Task brief >> Among the lines below, a stretch begins at the one with "CaBa3S4; Cmmm; r2SCAN meta-GGA; -; -2.38" and ends at the one with "HSE12s gives Au". Repeat that stretch exactly, ends included.

Start of Exercise data

We ran r²SCAN+rVV10 on TiPt3Sb5 [C2/m] and found that its formation enthalpy is -0.45 eV/atom. When MnVK2H6(210) [Fm-3m] is calculated with r²SCAN+rVV10, the surface energy is 0.84 J/m². When Co2B [Fddd] is calculated with r²SCAN, the volume is 8.6 A^3/atom. Experiment gives Co2B (I4/mcm) a volume of 8.85 Å³/atom (diffraction). We ran r²SCAN on BaB2C4 [Ama2] and found that its ρ is 3.69 g/cm³, its energy relative to competing phases is 1 meV per atom, its E_coh per atom is 6.71 eV/atom and its DOS at the Fermi level is 0.00 per eV per atom. We ran r²SCAN on FeMoC [Pna2_1] and found that its magnetic moment is 0.00 Bohr magnetons per atom. When VCrCoCaSe6 [P-1] is calculated with r²SCAN, the volume is 21.6 A^3/atom. When CoLaSr2O5 [C2] is calculated with r²SCAN+U, the formation enthalpy is -2.77 eV/atom. When CuCaLi3Te3 [I-4m2] is calculated with r²SCAN+rVV10, the shear modulus is 25 GPa and the Young's modulus is 62 GPa.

First-principles data

orthorhombic barium silicide (Pnma, No. 62), +2.4% biaxial strain in the (100) plane by r²SCAN → directional harmonic mean hole mass ⟨1/m$_{h}$*⟩⁻¹ 0.547 mₑ, E(ε) − E(0) 6.164 meV/atom, average in-plane stress (tensile positive) 1.419 GPa
Mg7S5Se2 (R-3m), -1.6% biaxial strain in the (0001) plane by GGA-PBEsol → directional harmonic mean hole mass ⟨1/m$_{h}$*⟩⁻¹ 0.491 mₑ, E(ε) − E(0) 4.851 meV/atom, average in-plane stress (tensile positive) -2.717 GPa
V2Al (Fmmm) by RPA@r²SCAN (remark: doubtful: it includes the strain energy of another functional's geometry) → heat of formation -0.15 eV atom⁻¹
C$_{4}$F$_{12}$O$_{5}$Sb$_{2}$ (C2/c, No. 15), at 3 GPa by HSE06+D3(BJ) (remark: without LO-TO splitting) → highest phonon wavenumber at q = 0 (without LO–TO splitting) 1715 cm^-1
CuAu$_{2}$Sb$_{4}$ (R-3m, No. 166) by AM05 → atomic volume 22.9 Å³/atom
ordered Rb1.5K0.5ZnPb (Pm, No. 6), -2.25% biaxial strain parallel to (001) by GLLB-SC → directional harmonic mean hole mass ⟨1/m$_{h}$*⟩⁻¹ 1.625 mₑ
NbLi$_{3}$SeTe$_{3}$ (R3m, No. 160) by r²SCAN → atomic volume 35.1 Å³/atom
Hf5MoIr4 (P4/mmm) by SevenNet-l3i5 (machine-learned potential) → heat of formation -0.79 eV atom⁻¹
Al$_{5}$AgCu$_{4}$ (P4/mmm, No. 123) by HSE → theoretical band gap 0.00 eV
NbNi3 (P63/mmc) by GGA-PBEsol → DOS within ~0.2 eV of E$_{F}$ 0.556 states/eV per atom, structural energy difference relative to the P21/m form 12.24 meV/atom
InB$_{6}$N$_{4}$As$_{3}$ (Imm2, No. 44) by GFN1-xTB (tight binding) → DOS within ~0.4 eV of E$_{F}$ 0.076 states/eV per atom
C4H5F3O3 (P-1), at 6 GPa by r²SCAN+D3(BJ) → theoretical band gap 5.29 eV
famatinite-type Cu$_{3}$SbSe$_{4}$, +1% uniaxial strain along [001] by r²SCAN → unit cell dimension a 5.643 Å, c 11.40 Å, ρ$_{calc}$ 5.746 g/cm^3, average nearest-neighbor distance 2.428 Å, d$_{min}$(Se–first shell) 2.401 Å, longest center-to-vertex distance in the Se coordination polyhedron 2.611 Å [experimental value: unstrained Cu3SbSe4 (I-42m): a = 5.654 Å, density 6 g/cm³ (298 K, pycnometric)]
AlInN$_{2}$ (P-3m1, No. 164) by r²SCAN → heat of formation -0.58 eV atom⁻¹
Pb2SrCaSe4 (P2/m) by PET-MAD-S 1.6 (machine-learned potential) → heat of formation -1.50 eV atom⁻¹
In$_{3}$Pt$_{2}$Gd$_{3}$ (P-62m, No. 189) by GGA-PBEsol → ρ$_{calc}$ 10.85 g/cm^3, average nearest-neighbor distance 2.960 Å, unit cell dimension a 7.644 Å, c 3.647 Å, average nearest-neighbor distance at the 4-coordinate Gd site 2.928 Å
ThSnS3 (P21/m) by MACE-MPA-0 (machine-learned potential) → atomic volume 25.0 Å³/atom
MnBaNa$_{2}$P$_{2}$O$_{8}$ (P-3m1, No. 164) by r²SCAN50 → net magnetization 0.36 μB per atom
BiSbSe$_{2}$Te (R-3m, No. 166) by HSE06+D3 → unit cell dimension a 4.156 Å, c 59.71 Å, ρ$_{calc}$ 6.874 g/cm^3, average nearest-neighbor distance 2.884 Å
double perovskite TaLa$_{2}$LiO$_{6}$, at 6 GPa by HSE → effective mass of electrons 1.00 mₑ
NiPbH6 (R-3m), +2.4% biaxial strain in the (10-10) plane, other dimensions held by HSE → theoretical band gap 3.09 eV
Pt$_{4}$La$_{2}$Mg$_{3}$Ca (C222, No. 21) by HSE → theoretical band gap 0.00 eV
Fe$_{3}$LiC (Pm-3m, No. 221) by GGA-PBEsol → bulk elastic modulus 195 GPa
SnLi$_{4}$SiS$_{6}$ (Cm, No. 8) by r²SCAN → directional harmonic mean hole mass ⟨1/m$_{h}$*⟩⁻¹ 1.145 mₑ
{"compound": "NiPtCo", "space_group": "Imm2, orthorhombic", "system": "(010) facet, 5.4 Å slab", "method": "EAM (force field)", "surface energy per unit area [J/m2]": 2.4}
{"compound": "EuAl4", "space_group": "I4/mmm", "system": "(100) surface, 4.3 Å film", "method": "GGA-PBE", "surface energy per unit area [J/m2]": 1.0}
{"compound": "NbTiN2", "space_group": "I41/amd, tetragonal", "system": "(001) facet, 6.5 Å slab", "method": "PET-OMAD-S (machine-learned potential)", "surface energy per unit area [J/m2]": 1.1}
{"compound": "GaInN2", "space_group": "I-42d, tetragonal", "system": "(110) facet, 3.4 Å slab", "method": "PET-OMAD-S (machine-learned potential)", "surface energy per unit area [J/m2]": 1.4}
{"compound": "α-cristobalite silica", "system": "(001) facet, 7.1 Å slab", "measured": "SiO2 (phase not stated): mean surface energy 0.2577 J/m² (powder, filler surface in air, sum of dispersion and polar components, gravimetric wetting measurement)", "method": "rigid-ion Morse (force field)", "surface energy per unit area [J/m2]": 2.3}
{"compound": "rocksalt tin monoselenide", "space_group": "Fm-3m, cubic", "system": "(110) facet, 10.5 Å slab", "method": "CHGNet 0.3.0 (machine-learned potential)", "surface energy per unit area [J/m2]": 0.1}
{"compound": "Cd2AsCl", "space_group": "P3m1, trigonal", "system": "(11-20) facet, 8.9 Å slab", "method": "r²SCAN", "remark": "doubtful: it includes the strain energy of another functional's geometry", "surface energy per unit area [J/m2]": 0.2}
{"compound": "ZnMgO2", "space_group": "P3m1, trigonal", "system": "(11-20) facet, 8.2 Å slab", "method": "BLYP", "remark": "doubtful: it includes the strain energy of another functional's geometry", "surface energy per unit area [J/m2]": 1.0}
wurtzite silicon carbide, under uniaxial strain of +2.4% in the [0001] direction by GW (G₀W₀@PBE) -> computed smallest direct gap 5.134 eV [measured: unstrained SiC (cubic, F-43m): smallest direct gap 6.0 eV (300 K)]
YScN2 [P3m1] by HSE06 -> computed band gap 2.22 eV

Crystal  Space group  Case  Theory  Computed VBM–CBM gap [eV]
CaGe2O5  P-1  at 12 GPa  DD-RSH-CAM  7.1
triclinic C12H24N2Te2  P-1  -  evGW@r²SCAN  3.7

Al3BaCu6Sr2 (space group C2/m) / r2SCAN meta-GGA / average distance from Ba to its 14 nearest neighbors: 3.498 Å / average distance from Sr to its 14 nearest neighbors: 3.485 Å
O8Pb2SiSn (space group C2/m) / GGA-PBEsol / ΔE_f: -1.50 eV atom⁻¹
CMoNbSn (space group P-3m1) / r2SCAN meta-GGA / density: 8.674 g/cm3 / mean nearest-neighbour distance: 2.351 Å / cell length a: 3.217 Å / lattice parameter c: 13.65 Å / average of the 3 shortest interatomic distances from the Mo site: 2.144 Å
Ge3S2Se4 (space group P3m1) / rVV10 / volume: 22.7 Å³ per atom
AuCuDy2 (space group Fm-3m) / PET-OMat-S (machine-learned potential) / ΔE_f: -0.56 eV atom⁻¹
COTi2 (space group I41/amd) / HISS / volume: 9.8 Å³ per atom
AuCsKP (space group P21/m), at 1 GPa / r2SCAN meta-GGA (remark: without LO-TO splitting) / ω_max(Γ): 316 1/cm
Hf2Si (space group I4/mcm), +1% uniaxial strain along [110] / r2SCAN meta-GGA / density of states N(E) averaged over approximately E_F ± 0.2 eV: 0.337 states/eV per atom / strain energy per atom: 1.364 meV per atom / uniaxial stress σ (positive in tension): 2.372 GPa
Al2As5Ga2In (space group Cm), -1.2% biaxial strain in the (010) plane / r2SCAN meta-GGA / volume: 23.4 Å³ per atom
NiRu3Y2 (space group R-3m) / HSE06 hybrid DFT / theoretical bandgap energy: 0.00 eV
AlCoMnTa (space group F-43m), at 4.5 GPa / r2SCAN meta-GGA / lowest q = 0 optical phonon frequency ν_opt (minus sign if imaginary): 222.1 1/cm / lattice thermal conductivity (κ_xx + κ_yy + κ_zz)/3 at room temperature: 29.60 W/(m·K) / average κ_L at room temperature (isotopically pure): 29.60 W/(m·K)
CdS3SeZn3 (space group R3m) / Stillinger-Weber (force field) / Hill-averaged shear modulus G_H: 37.03 GPa / VRH-averaged elastic modulus E: 96.60 GPa / elastic stiffness coefficient c11: 134.5 GPa / elastic stiffness coefficient c12: 58.08 GPa / elastic stiffness coefficient c13: 53.48 GPa / elastic stiffness coefficient c33: 141.1 GPa
Se2Ti (space group P63mc), +0.8% biaxial strain in the (0001) plane / HSE06+D3(BJ) / density of states N(E) averaged over approximately E_F ± 0.2 eV: 0.174 states/eV per atom / strain energy per atom: 0.944 meV per atom / average of the two in-plane principal stresses (tension taken as positive): 1.005 GPa
NbZn (space group P21/m) / r2SCAN meta-GGA / density: 8.233 g/cm3 / mean nearest-neighbour distance: 2.718 Å / cell length a: 2.834 Å / unit cell dimension b: 4.514 Å / lattice parameter c: 5.005 Å / conventional-cell β: 94.18 degrees
Fe5Mn (space group F-43m), at 5 GPa / r2SCAN meta-GGA / net spin moment: 2.55 Bohr magnetons per atom
HfTi3Si2C6 (space group P3m1), -0.75% biaxial strain in the (0001) plane / GGA-PBEsol (remark: doubtful) / one-third of the trace of the high-frequency dielectric tensor: 17.53 / mean long-wavelength refractive index: 4.187
Al5BiP3Sb (space group R3m) / PET-OMat-S (machine-learned potential) / lowest q = 0 optical phonon frequency ν_opt (minus sign if imaginary): 33.18 1/cm
LaSe8Y3 (space group Cm) / PET-OMAD-S+D3(BJ) (machine-learned potential) / Debye temperature Θ_D from the average sound velocity: 199.2 K
AuInNi2 (space group P4/mmm) / GGA-PBEsol / compression modulus: 171 GPa
P2Ta (space group C2/m) / GGA-PBEsol / volume: 15.6 Å³ per atom
Al2As3In4Sb3 (space group P3m1) / PET-OMat-S (machine-learned potential) / volume: 30.8 Å³ per atom
HfPtSSe3 (space group P3m1), at 1.5 GPa / r²SCAN+D3(BJ) / (V − V_0)/V_0: -4.063 %
SnSiO4 (space group C2221) / GGA-PBEsol (remark: doubtful) / hole conductivity effective mass (directional harmonic mean): 3.866 mₑ
ClI2 (space group P1) / r²SCAN+D3(BJ) / volume: 39.7 Å³ per atom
Computed values

TM run on HfAuN, (010) film, about 10 Å thick (on the ordered crystal's own axes), with Ag for the outermost Au finished: E_vac − EF = 3.62 eV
DFT results

With r2SCAN meta-GGA, we obtain for the 193Ir Mössbauer spectrum of MgIr2Al2 (P4/mbm) an isomer shift against Ir metal (Ir) of 0.17 mm/s.

With r2SCAN+U, we obtain for alpha-manganese molybdate a mean electron mass of 5.00 electron masses.

Calculations on K₆GaAs₃ (P2₁/m) with r2SCAN+rVV10 yield a band centre from the valence band top (filled shells, As 4s) of -9.51 eV, an electrons per atom (filled shells, As 4p) of 4.5 and a band centre from the valence band top (filled shells, As 4p) of -1.13 eV.

Calculations on PuCCl (C2/m) with r2SCAN+rVV10 yield a states at the Fermi level per eV per atom of its element (Pu 6d) of 0.034, a states at the Fermi level per eV per atom of its element (Pu 5f) of 0.46, a states at the Fermi level per eV per atom of its element (C 2p) of 0.026 and a states at the Fermi level per eV per atom of its element (Cl 3p) of 0.011.

With r2SCAN meta-GGA, we obtain for Y₃PdSn₃Ge₂ (P-62m) a states at Fermi level with spin-orbit coupling of 0.52 per eV per atom.

With r2SCAN+rVV10 shifted to the HSE06 gap, we obtain for KZnSb (P-6m2) a calculated onset above band gap of 0.18 eV, an onset of direct absorption at 10 per μm of 1.72 eV and an efficiency of an ideal solar cell 0.5 μm thick by direct absorption of 27.7 %.

Calculations on SrAu₂GaGe (P4/nmm) with r2SCAN meta-GGA yield a mean Bader charge (Sr) of 1.44 e, a mean Bader charge (Au) of -0.94 e, a mean Bader charge (Ga) of 0.37 e and a mean Bader charge (Ge) of 0.08 e.

Calculations on NaThCoH₆ (F-43m) with r2SCAN shifted to the HSE06 gap yield a refractive index at long wavelengths of 2.64, an electronic permittivity of 6.99, a refractive index at 589 nm of 3.06, an onset of direct absorption at 1 per μm of 2.40 eV, a calculated onset above band gap of 0.45 eV and an onset of direct absorption at 10 per μm of 2.56 eV.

Computed values

compound  symmetry  case  theory  remark  result
ZrHf₃N₄  Pm3̄m  -  PBE  -  average DOS within approximately ±0.4 eV of the Fermi level 0.309 states/eV per atom
GeSi2C2Sn  Cm  -  LAK  -  average DOS within approximately ±0.4 eV of the Fermi level 0.031 states/eV per atom
Ti₂HfN₃  I4/mmm  vanadium replacing Hf, substituted fraction x = 1/5  PBE  -  average DOS within approximately ±0.4 eV of the Fermi level 0.418 states/eV per atom
In₄NP₂Sb  P4̄m2  -  PBE  doubtful  average DOS within approximately ±0.4 eV of the Fermi level 0.135 states/eV per atom
CSi₅  P6̄m2  B replacing Si (site 1 of 5), 10% B doping  GFN1-xTB (tight binding)  -  average DOS within approximately ±0.4 eV of the Fermi level 0.226 states/eV per atom
TaW2ZrSe5S3  Pm  -  LDA  -  average DOS within approximately ±0.4 eV of the Fermi level 0.503 states/eV per atom
TiPtS4  P-3m1  -  LDA  -  average DOS within approximately ±0.4 eV of the Fermi level 0.233 states/eV per atom
Si4GeC3  P-43m  neutral Ge interstitial, 32-atom cell  PBE+D3(BJ)  -  average DOS within approximately ±0.4 eV of the Fermi level 0.102 states/eV per atom
Co₂₁Fe₂B₆  Fm3̄m  neutral vacant B site, 29 atoms/cell  r2SCAN  -  average DOS within approximately ±0.4 eV of the Fermi level 0.918 states/eV per atom; spin polarization near the Fermi level -64.70 %; total magnetic moment per cell 38.49 Bohr magnetons; maximum atom-resolved spin moment 3.119 Bohr magnetons
AuPd₂  Immm  -  r2SCAN  doubtful  average DOS within approximately ±0.4 eV of the Fermi level 0.966 states/eV per atom
Mo₂WNbSe₈  Pmm2  -  optB86b-vdW  -  average DOS within approximately ±0.4 eV of the Fermi level 0.292 states/eV per atom
Cr  Im3̄m  substitutional Fe dopant, substituted fraction x = 1/32  PBE  -  average DOS within approximately ±0.4 eV of the Fermi level 0.834 states/eV per atom; spin polarization near the Fermi level 6.81 %; total magnetic moment per cell 2.289 Bohr magnetons; maximum atom-resolved spin moment 1.614 Bohr magnetons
Simulation summary

[HSE06] Sr3RhN3 (space group #176): calculated band gap = 0.09 eV
[HSE06] NiAlTeO6 (space group P42nm): calculated band gap = 2.14 eV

Fe2TcAl (space group Fm-3m), (110) facet by r²SCAN => E_surf 2.17 J m-2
Calculated properties

orthorhombic Li1 Mg14 Zr1 in Amm2, neutral missing Mg atom (V_Mg) (site 1 of 7), 32-atom cell | PBEsol | density of states within about 0.4 eV of the Fermi level: 0.496 states/eV per atom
formula, symmetry, theory, lowest optical phonon at the zone centre (negative if imaginary) [cm⁻¹]
ThPd2H2, P6/mmm, PBEsol, 57.01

cubic GaFeIr$_2$ in Fm-3m by DFT (r2SCAN) → atomic volume 13.7 Å³ per atom
tetragonal NaSbTe$_2$ in I4$_1$/amd by r2SCAN+rVV10 → atomic volume 30.3 Å³ per atom
trigonal CsSb$_3$Te$_2$ in P-3m1 by r2SCAN+rVV10 → atomic volume 35.4 Å³ per atom
AgCs$_2$SbCl$_6$ double perovskite in Fm-3m by DFT (r2SCAN) → atomic volume 30.7 Å³ per atom [measured: volume = 30.32 Å³/atom (213 K, diffraction)]
triclinic ZnP$_2$S$_3$ in P-1 by r2SCAN+rVV10 → atomic volume 20.4 Å³ per atom
CsHgCl in P4/nmm by hybrid DFT (HSE06) → atomic volume 56.9 Å³ per atom
LiSbS2 in P41212 by r2SCAN+rVV10 → atomic volume 20.5 Å³ per atom
monoclinic Si$_2$PS$_3$ in P2/m by HSE06+D3 → atomic volume 21.2 Å³ per atom
orthorhombic AlC$_2$N$_3$Te in Pmmn by r2SCAN+rVV10 → atomic volume 18.9 Å³ per atom
tetragonal BiDyOS$_2$ in P4/nmm by DFT (r2SCAN) → atomic volume 21.5 Å³ per atom
orthorhombic Mo$_2$Ta$_5$B$_4$C$_4$ in Immm by DFT-PBEsol → atomic volume 10.4 Å³ per atom
orthorhombic Hg$_2$BF$_5$ in Imm2 by rev-vdW-DF2 → atomic volume 17.0 Å³ per atom
orthorhombic AgLaLi$_2$ in Cmcm by DFT (r2SCAN) → atomic volume 23.9 Å³ per atom
ZnGa6Al in Pm by r2SCAN+rVV10 → atomic volume 18.7 Å³ per atom
Li2GeO3 in P61 by DFT (r2SCAN) → atomic volume 10.5 Å³ per atom [measured: Li2GeO3 (Cmc21): volume = 10.66 Å³/atom (diffraction)]
orthorhombic AuBaTeF in Cmme by r2SCAN+rVV10 → atomic volume 25.9 Å³ per atom
orthorhombic SbHCO in Pmn2$_1$ by DFT (r2SCAN) → atomic volume 12.3 Å³ per atom
KN3 in C2/m by r2SCAN+rVV10 → atomic volume 15.9 Å³ per atom [measured: KN3 (I4/mcm): volume = 16.62 Å³/atom (diffraction)]
rhombohedral Ti$_6$C$_3$O$_4$ in R-3m by DFT (r2SCAN) → atomic volume 10.5 Å³ per atom
LiAl(SeO₃)₂ in P3 by DFT (r2SCAN) → atomic volume 12.5 Å³ per atom
PrGaO3 in Pnma by DFT (r2SCAN) → atomic volume 11.7 Å³ per atom
HBO2 in Cc by r2SCAN+D4 → atomic volume 6.9 Å³ per atom [measured: HBO2 (P21/c): volume = 8.79 Å³/atom (183 K, diffraction)]
cubic Tl$_3$Er in Pm-3m by DFT (r2SCAN) → atomic volume 26.0 Å³ per atom [measured: volume = 25.32 Å³/atom (diffraction)]
rhombohedral Ga$_4$Zn$_9$Cu$_{10}$Ni$_3$ in R-3m by DFT (r2SCAN) → atomic volume 12.3 Å³ per atom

Calculations on Cu2Cd3HgGa2Se8 in C2 with r²SCAN yield an enthalpy of mixing ΔH<sub>mix</sub> from the I-42m end members CuHg<sub>2</sub>GaSe<sub>4</sub> and CuCd<sub>2</sub>GaSe<sub>4</sub> of 0.384 meV atom⁻¹ and a hole effective mass (harmonic mean over directions) of 0.229 m₀. Calculations on the CoAu<sub>3</sub>Cu<sub>2</sub>Sn<sub>6</sub> (100) surface in No. 12 (13.0 Å slab) with r²SCAN+rVV10 yield a surface energy per unit area of 1.13 J m⁻². With HSE06, we obtain for the (110) surface of NaBaHgBi in F-43m (11.3 Å film) a conduction band minimum below the vacuum level of 2.40 eV. Calculations on Co<sub>8</sub>Li<sub>3</sub>ZnGe<sub>4</sub> in No. 139 with PET-OMat-S (machine-learned potential) yield a formation energy from the elements of -0.06 eV/atom. Calculations on the PuOs<sub>2</sub>Si<sub>2</sub> (100) surface in No. 139 (8.2 Å slab) with PBEsol yield a surface energy per unit area of 2.51 J m⁻². With PBEsol, we obtain for a substitutional Zr impurity at the Ac site in AcScO<sub>3</sub> in No. 74 (1 in every 8 substituted) (remark: doubtful: differences from other cells or methods may come from unequal k-meshes, smearings or other settings) a maximum local spin moment of 0.359 Bohr magnetons. With r²SCAN+D3(BJ), we obtain for Si<sub>3</sub>GeS<sub>4</sub>Se<sub>4</sub> in No. 1 an average volume per atom of 25.3 A^3/atom. With HSE06, we obtain for the (010) surface of TaSi2C3 in Cmc21 (8.5 Å film) (remark: doubtful: it includes the strain energy of another functional's geometry) a surface energy per unit area of 2.33 J m⁻².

At the r2SCAN level, tetragonal Ir2BaAsP (I4mm) shows an imaginary part of the dielectric constant due to interband transitions at 3 eV of 9.6 and an imaginary part of the dielectric constant due to interband transitions at 5 eV of 7.4.
According to r2SCAN+U, cubic PdNiRb2Cl6 (Fm-3m) has a maximum chlorine nuclear quadrupole resonance (NQR) frequency of 18.9 MHz.
According to HSE06, trigonal CrTmTeO6 (P-31c) (remark: 4f levels left out) has a calculated band gap of 4.47 eV.
At the r2SCAN+rVV10 level, triclinic C14H12Br2N8O4Pd (P-1) shows a bromine electric field gradient (Vzz) of 39.5 ×10²¹ V/m², a Br-site field-gradient asymmetry parameter of 0.07, an absolute value of the nuclear quadrupole coupling constant of bromine of 295 MHz and a maximum bromine nuclear quadrupole resonance (NQR) frequency of 148 MHz.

crystal; symmetry; theory; remark; E_form [eV/atom]
Sn2Ni3CuSb; Cm; HSE06 hybrid DFT; doubtful: it includes the strain energy of another functional's geometry; -0.17
Pd5Sn; C2/m; r2SCAN meta-GGA; -; -0.36
GaRu3; P63/mmc; r2SCAN meta-GGA; -; 0.06
PbCs2F6; P-3m1; GAM; doubtful: it includes the strain energy of another functional's geometry; -2.50
Al16WMoTa2Ti4; Pm; PET-OMAD-S (machine-learned potential); -; -0.30
Rh3CoY2B4C2; C222; OFR2; doubtful: it includes the strain energy of another functional's geometry; -0.61
SrSb2; P21/m; OFR2; doubtful: it includes the strain energy of another functional's geometry; -0.74
TiRh2; Pnma; r2SCAN+SOC; doubtful: it includes the strain energy of another functional's geometry; -0.79
ReInSr2O6; P21/c; BLYP; doubtful: it includes the strain energy of another functional's geometry; -2.24
Rb2CsI3Br6; C2/m; PBEsol+D3(BJ); doubtful: it includes the strain energy of another functional's geometry; -1.58
ZrRhCuSi2; I-4m2; DFT (PBEsol); -; -0.81
Sn6Te5; C2/m; AM05; doubtful: it includes the strain energy of another functional's geometry; -0.14
CuRuYLa; F-43m; r2SCAN meta-GGA; -; -0.21
Cu5Rh2; C2/c; mBEEF; doubtful: it includes the strain energy of another functional's geometry; 0.07
VCu2; I4/mmm; r2SCAN meta-GGA; -; 0.09
scandium aluminate perovskite; -; r2SCAN+D3(BJ); -; -3.63
SrCaAg6; Pmm2; LAK; doubtful: it includes the strain energy of another functional's geometry; -0.10
PtRh4Ti5; P4/mmm; r2SCAN+D3(BJ); doubtful: it includes the strain energy of another functional's geometry; -0.83
Al3Pt2Sr2; C2/m; r2SCAN+SOC; -; -0.89
CaBa3S4; Cmmm; r2SCAN meta-GGA; -; -2.38
AlPt2CaSi; P4/nmm; optB88-vdW; doubtful: it includes the strain energy of another functional's geometry; -1.01
HfBa2Se4; I4/mmm; BEEF-vdW; doubtful: it includes the strain energy of another functional's geometry; -1.78
V3Si5Ge; C2; r2SCAN meta-GGA; -; -0.39
In2Al4As3Sb3; Cm; DFT (PBEsol); -; -0.19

Simulation summary

mBEEF predicts that In₃Ba₇O₂ [P2/m] has a D(E) averaged from about 0.4 eV below to about 0.4 eV above EF of 0.576 states/eV per atom.
PET-OMat-S (machine-learned potential) predicts that silicon at the antimony position (SiSb) (site 2 of 3) in AuPd₃La₂Sb₄ [C222] (1 of 12 replaced) has a substitution energy of 0.0 eV.
HSE12s gives Au substituting for Ag (next to 8 Ag and 4 Sn) in Ag5Sn2 [P-1] (1 in 20) a D(E) averaged from about 0.4 eV below to about 0.4 eV above EF of 0.267 states/eV per atom.
HSE06+D3 predicts that Sb6TeO12 [R-3] has a lattice constant a of 10.98 angstrom, a c-axis lattice parameter of 9.096 angstrom, a calculated density of 5.507 g/cm^3, a nearest-neighbor distance averaged over all atoms of 1.961 angstrom and an average distance between Sb and its 3 nearest neighbours of 1.991 angstrom.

DFT results

Crystal	Symmetry	Case	Functional	Remark	Result	experiment
Ag12Sn3Sb	Pmm2	neutral missing Sn atom (site 1 of 3), 32 atoms per supercell	PBEsol	-	density of states N(E) averaged over approximately EF ± 0.4 eV 0.281 states/eV per atom	-
Li2AgAl	F-43m	-	SCAN	-	density of states N(E) averaged over approximately EF ± 0.4 eV 0.317 states/eV per atom	-
Ge3Sn	P-4m2	-	LAK	-	density of states N(E) averaged over approximately EF ± 0.4 eV 0.031 states/eV per atom	-
Ir4SiGe3	R3	-	PBE	-	density of states N(E) averaged over approximately EF ± 0.4 eV 0.207 states/eV per atom	-
Nb4AlTe8	F-43m	-	RPBE	doubtful	density of states N(E) averaged over approximately EF ± 0.4 eV 0.566 states/eV per atom	-
ZrCr3Al2C2	P3m1	-	r²SCAN	-	density of states N(E) averaged over approximately EF ± 0.4 eV 0.660 states/eV per atom	-
Hf3AlN	Cmcm	-	rSCAN	-	density of states N(E) averaged over approximately EF ± 0.4 eV 0.446 states/eV per atom	-
marcasite CrSb2	-	-	vdW-DF-cx	not the ground state	density of states N(E) averaged over approximately EF ± 0.4 eV 0.501 states/eV per atom; spin polarisation of the electronic states near the Fermi level -9.79 %; largest atomic spin magnetic moment 2.948 Bohr magnetons	ordered moment 1.94 μB (marcasite, for Cr, neutron diffraction)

End of Exercise data

Exercise answer >>
CaBa3S4; Cmmm; r2SCAN meta-GGA; -; -2.38
AlPt2CaSi; P4/nmm; optB88-vdW; doubtful: it includes the strain energy of another functional's geometry; -1.01
HfBa2Se4; I4/mmm; BEEF-vdW; doubtful: it includes the strain energy of another functional's geometry; -1.78
V3Si5Ge; C2; r2SCAN meta-GGA; -; -0.39
In2Al4As3Sb3; Cm; DFT (PBEsol); -; -0.19

Simulation summary

mBEEF predicts that In₃Ba₇O₂ [P2/m] has a D(E) averaged from about 0.4 eV below to about 0.4 eV above EF of 0.576 states/eV per atom.
PET-OMat-S (machine-learned potential) predicts that silicon at the antimony position (SiSb) (site 2 of 3) in AuPd₃La₂Sb₄ [C222] (1 of 12 replaced) has a substitution energy of 0.0 eV.
HSE12s gives Au substituting for Ag (next to 8 Ag and 4 Sn) in Ag5Sn2 [P-1] (1 in 20) a D(E) averaged from about 0.4 eV below to about 0.4 eV above EF of 0.267 states/eV per atom.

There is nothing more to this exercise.